* Exercise requirements
Check each statement against the ElasticSearch thread on painless filter scripts and reply yes or no, quoting exactly the words in the thread that decide it: (a) the author is free to alter the mapping; (b) the "number_of_shards" setting in the mapping is 8; (c) doc values are enabled by default on analyzed text fields.

* Extract to read
· · · · ·

ElasticSearch painless filter script on text fields not working

1.5k Views Asked by At

I want to use an equality filter (exact match) using a painless script in ElasticSearch. I cannot use directly a term query because the check I want to do is on a text field (and not keyword), so I tried with a match_phrase. This is my mapping: I can't change it.

{
  "my_index": {
    "aliases": {},
    "mappings": {
      "properties": {
        "my_field": {
          "type": "text"
        },
      }
    },
    "settings": {
      "index": {
        "max_ngram_diff": "60",
        "number_of_shards": "8",
        "blocks": {
          "read_only_allow_delete": "false",
          "write": "false"
        },
        "analysis": {...}
      }
    }
  }
}

I tried this query, following this guide:

{
    "size": 10,
    "index": "my_index",
    "body": {
        "query": {
            "bool": {
                "should": [{
                    "match_phrase": {
                        "my_field": {
                            "query": "MY_VALUE",
                            "boost": 1.5,
                            "slop": 0
                        }
                    }
                }],
                "must": [],
                "filter": [{
                    "script": {
                        "script": {
                            "lang": "painless",
                            "source": "doc['my_field'] == 'MY_VALUE'"
                        }
                    }
                }],
                "minimum_should_match": 1
            }
        }
    }
}

Anyway, I got this error:

body:
{
  "error": {
    "root_cause": [
      {
        "type": "script_exception",
        "reason": "runtime error",
        "script_stack": [
          "org.opensearch.search.lookup.LeafDocLookup.get(LeafDocLookup.java:101)",
          "org.opensearch.search.lookup.LeafDocLookup.get(LeafDocLookup.java:53)",
          "doc['my_field'] === 'MY_VALUE'",
          "    ^---- HERE"
        ],
        "script": "doc['my_field'] === 'MY_VALUE'",
        "lang": "painless",
        "position": {
          "offset": 4,
          "start": 0,
          "end": 30
        }
      }
    ],
    "type": "search_phase_execution_exception",
    "reason": "all shards failed",
    "phase": "query",
    "grouped": true,
    "failed_shards": [
      {
        "shard": 0,
        "index": "my_index",
        "node": "R99vOHeORlKsk9dnCzcMeA",
        "reason": {
          "type": "script_exception",
          "reason": "runtime error",
          "script_stack": [
            "org.opensearch.search.lookup.LeafDocLookup.get(LeafDocLookup.java:101)",
            "org.opensearch.search.lookup.LeafDocLookup.get(LeafDocLookup.java:53)",
            "doc['my_field'] === 'MY_VALUE'",
            "    ^---- HERE"
          ],
          "script": "doc['my_field'] === 'MY_VALUE'",
          "lang": "painless",
          "position": {
            "offset": 4,
            "start": 0,
            "end": 30
          },
          "caused_by": {
            "type": "illegal_argument_exception",
            "reason": "No field found for [my_field] in mapping with types []"
          }
        }
      }
    ]
  },
  "status": 400
}

It seems that doc doesn't contain text fields (I tried with other non-text fields and it works!)

Here they say that:

Doc values are a columnar field value store, enabled by default on all fields except for analyzed text fields.

· · · · ·

* Available data

Relaxed structures from a DFT study of Si at the (10-11)[1-210] symmetric tilt grain boundary in hcp Ru

They can include metastable forms and reference structures, such as a clean host or a free molecule. Learned potentials proposed many of the starting structures, and made any amorphous part.

A bicrystal and its third vector (Ru139Si), relaxed in r2SCAN:
140
Lattice="6.7603 -4.8633 0 6.7603 4.8633 0 0 0 28.8338" pbc="T T T"
Ru 6.081 -2.67 0
Ru 8.787 -2.67 0
Ru 2.025 -0.427 0
Ru 4.73 -0.43 0
Ru 7.434 -0.431 0
Ru 10.138 -0.43 0
Ru 12.843 -0.427 0
Ru 4.732 2.195 0
Ru 7.434 2.194 0
Ru 10.136 2.195 0
Ru 7.434 -4.099 1.888
Ru 3.378 0.763 1.887
Ru 6.082 0.764 1.886
Ru 8.786 0.764 1.886
Ru 11.491 0.763 1.887
Ru 4.73 -1.522 2.277
Ru 7.434 -1.519 2.279
Ru 10.138 -1.522 2.277
Ru 6.081 3.339 2.274
Ru 8.786 3.339 2.274
Ru 6.081 -3.012 3.975
Ru 8.787 -3.012 3.975
Ru 4.73 1.851 3.977
Ru 7.434 1.853 3.977
Ru 10.138 1.851 3.977
Ru 0.674 -0.392 4.298
Ru 3.377 -0.395 4.296
Ru 6.082 -0.396 4.295
Ru 8.786 -0.396 4.295
Ru 11.491 -0.395 4.296
Ru 4.73 -1.878 6.02
Ru 7.434 -1.881 6.019
Ru 10.138 -1.878 6.02
Ru 6.082 2.983 6.016
Ru 8.786 2.983 6.016
Ru 6.081 -4.124 6.36
Ru 2.026 0.74 6.36
Ru 4.73 0.741 6.365
Ru 7.434 0.74 6.364
Ru 10.137 0.741 6.365
Ru 3.377 -0.751 8.072
Ru 6.082 -0.753 8.066
Ru 8.787 -0.753 8.066
Ru 11.492 -0.75 8.072
Ru 7.434 4.114 8.066
Ru 4.73 -2.994 8.412
Ru 7.434 -2.997 8.418
Ru 3.378 1.869 8.412
Ru 6.083 1.866 8.409
Ru 8.785 1.866 8.409
Ru 2.022 0.384 10.138
Ru 4.732 0.378 10.128
Ru 7.434 0.382 10.131
Ru 10.136 0.378 10.128
Ru 12.847 0.385 10.137
Ru 3.367 -1.859 10.463
Ru 6.083 -1.864 10.454
Ru 8.785 -1.864 10.454
Ru 4.741 3.004 10.463
Ru 7.434 2.991 10.462
Ru 4.728 -3.358 12.139
Ru 3.381 1.505 12.139
Ru 7.435 -3.352 12.203
Ru 6.081 1.509 12.156
Ru 8.788 1.509 12.156
Ru 2.049 -0.78 12.528
Ru 4.729 -0.771 12.524
Ru 10.139 -0.771 12.524
Ru 6.059 4.084 12.528
Ru 7.434 -0.792 12.556
Ru 3.371 -2.2 14.417
Ru 6.12 -2.216 14.416
Ru 8.748 -2.216 14.416
Si 0.674 0.35 14.418
Ru 3.379 0.415 14.417
Ru 6.063 0.399 14.417
Ru 8.806 0.399 14.417
Ru 11.49 0.415 14.417
Ru 7.434 2.617 14.416
Ru 4.737 2.663 14.417
Ru 2.049 -0.78 16.306
Ru 4.73 -0.771 16.31
Ru 7.434 -0.792 16.278
Ru 10.139 -0.771 16.31
Ru 6.059 4.083 16.306
Ru 7.434 -3.352 16.63
Ru 4.728 -3.357 16.695
Ru 3.381 1.506 16.695
Ru 6.081 1.509 16.678
Ru 8.787 1.51 16.677
Ru 3.367 -1.859 18.371
Ru 6.083 -1.864 18.38
Ru 8.785 -1.864 18.38
Ru 4.742 3.005 18.371
Ru 7.434 2.991 18.372
Ru 2.022 0.384 18.696
Ru 4.732 0.378 18.705
Ru 7.434 0.382 18.702
Ru 10.136 0.378 18.705
Ru 12.847 0.384 18.696
Ru 4.73 -2.995 20.422
Ru 7.434 -2.998 20.416
Ru 3.378 1.868 20.422
Ru 6.083 1.865 20.424
Ru 8.785 1.865 20.424
Ru 3.377 -0.751 20.762
Ru 6.082 -0.754 20.768
Ru 8.786 -0.754 20.768
Ru 11.492 -0.751 20.762
Ru 7.434 4.113 20.768
Ru 6.082 -4.123 22.474
Ru 2.027 0.74 22.473
Ru 4.731 0.741 22.469
Ru 7.435 0.74 22.47
Ru 10.138 0.741 22.469
Ru 4.73 -1.878 22.814
Ru 7.434 -1.88 22.816
Ru 10.139 -1.878 22.814
Ru 6.083 2.984 22.818
Ru 8.786 2.984 22.818
Ru 0.674 -0.392 24.536
Ru 3.378 -0.394 24.539
Ru 6.082 -0.396 24.539
Ru 8.787 -0.396 24.539
Ru 11.491 -0.394 24.539
Ru 6.081 -3.012 24.859
Ru 8.787 -3.012 24.859
Ru 4.731 1.851 24.857
Ru 7.434 1.853 24.856
Ru 10.137 1.851 24.857
Ru 4.73 -1.524 26.558
Ru 7.434 -1.52 26.556
Ru 10.138 -1.524 26.558
Ru 6.081 3.338 26.56
Ru 8.787 3.338 26.56
Ru 7.434 -4.099 26.947
Ru 3.378 0.763 26.947
Ru 6.082 0.764 26.949
Ru 8.786 0.764 26.949
Ru 11.491 0.763 26.947

A bicrystal and its third vector (Ru83Si), relaxed in r2SCAN:
84
Lattice="4.0562 -4.8633 0 4.0562 4.8633 0 0 0.0001 28.8122" pbc="T T T"
Ru 3.381 -2.663 0.001
Ru 2.028 -0.422 0.001
Ru 4.732 -0.42 0.001
Ru 7.436 -0.422 0.001
Ru 2.027 2.2 0.001
Ru 4.732 2.202 0.001
Ru 0.676 0.769 1.888
Ru 3.381 0.771 1.89
Ru 6.084 0.771 1.889
Ru 2.028 -1.515 2.278
Ru 4.732 -1.518 2.275
Ru 3.38 3.348 2.278
Ru 3.38 -3.005 3.976
Ru 2.028 1.859 3.976
Ru 4.732 1.858 3.979
Ru 0.676 -0.388 4.294
Ru 3.379 -0.39 4.299
Ru 6.085 -0.39 4.299
Ru 2.028 -1.874 6.018
Ru 4.732 -1.873 6.025
Ru 3.381 2.989 6.018
Ru 2.031 0.747 6.363
Ru 4.732 0.745 6.365
Ru 7.434 0.747 6.363
Ru 0.676 -0.742 8.07
Ru 3.38 -0.748 8.07
Ru 6.084 -0.748 8.07
Ru 4.732 -2.994 8.418
Ru 3.38 1.873 8.41
Ru 6.085 1.873 8.411
Ru 2.026 0.383 10.134
Ru 4.732 0.388 10.129
Ru 7.439 0.383 10.134
Ru 3.371 -1.855 10.465
Ru 6.093 -1.855 10.465
Ru 4.732 2.993 10.457
Ru 3.386 1.509 12.147
Ru 6.079 1.509 12.147
Ru 4.732 -3.354 12.198
Ru 2.049 -0.769 12.515
Ru 4.732 -0.796 12.546
Ru 7.416 -0.769 12.515
Ru 3.405 -2.22 14.408
Ru 6.059 -2.219 14.408
Si 0.676 0.363 14.407
Ru 3.389 0.409 14.408
Ru 6.076 0.409 14.408
Ru 4.732 2.649 14.407
Ru 2.049 -0.769 16.3
Ru 4.732 -0.796 16.269
Ru 7.416 -0.769 16.3
Ru 4.732 -3.353 16.617
Ru 3.386 1.509 16.668
Ru 6.078 1.509 16.668
Ru 3.371 -1.855 18.35
Ru 6.093 -1.855 18.35
Ru 4.732 2.993 18.359
Ru 2.026 0.384 18.681
Ru 4.732 0.388 18.686
Ru 7.439 0.383 18.681
Ru 4.732 -2.994 20.397
Ru 3.38 1.873 20.405
Ru 6.085 1.873 20.405
Ru 0.676 -0.742 20.745
Ru 3.38 -0.748 20.745
Ru 6.084 -0.748 20.745
Ru 2.031 0.747 22.452
Ru 4.732 0.745 22.451
Ru 7.434 0.747 22.452
Ru 2.027 -1.874 22.797
Ru 4.732 -1.873 22.79
Ru 3.381 2.989 22.797
Ru 0.676 -0.388 24.521
Ru 3.379 -0.39 24.516
Ru 6.085 -0.39 24.517
Ru 3.38 -3.004 24.839
Ru 2.028 1.859 24.839
Ru 4.732 1.859 24.836
Ru 2.028 -1.515 26.537
Ru 4.732 -1.517 26.54
Ru 3.38 3.348 26.537
Ru 0.676 0.769 26.927
Ru 3.381 0.771 26.926
Ru 6.084 0.771 26.926

A bicrystal and its third vector (Ru27Si), relaxed in r2SCAN:
28
Lattice="2.7041 0 0 -1.352 4.8633 0 0 0.0002 28.6538" pbc="T T T"
Ru 2.025 2.194 0.001
Ru 0.673 4.435 0.001
Ru 0.673 0.767 1.888
Ru 0.673 3.344 2.277
Ru 2.025 1.855 3.977
Ru -0.679 4.473 4.296
Ru 0.673 2.989 6.02
Ru 2.025 0.746 6.363
Ru -0.679 4.12 8.068
Ru 0.673 1.873 8.412
Ru 2.025 0.386 10.132
Ru -0.679 3.014 10.466
Ru 0.674 1.522 12.152
Ru 0.673 4.091 12.523
Si 0.673 0.349 14.328
Ru -0.679 2.549 14.328
Ru 0.673 4.092 16.133
Ru 0.673 1.522 16.504
Ru -0.679 3.014 18.19
Ru 2.025 0.386 18.523
Ru 0.673 1.873 20.244
Ru -0.679 4.12 20.588
Ru 2.025 0.747 22.292
Ru 0.673 2.989 22.635
Ru -0.679 4.474 24.36
Ru 2.025 1.856 24.679
Ru 0.673 3.344 26.378
Ru 0.673 0.768 26.768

· · · · ·

* Answer for this exercise
(a) No: "This is my mapping: I can't change it."
(b) Yes: "number_of_shards": "8"
(c) No: "enabled by default on all fields except for analyzed text fields"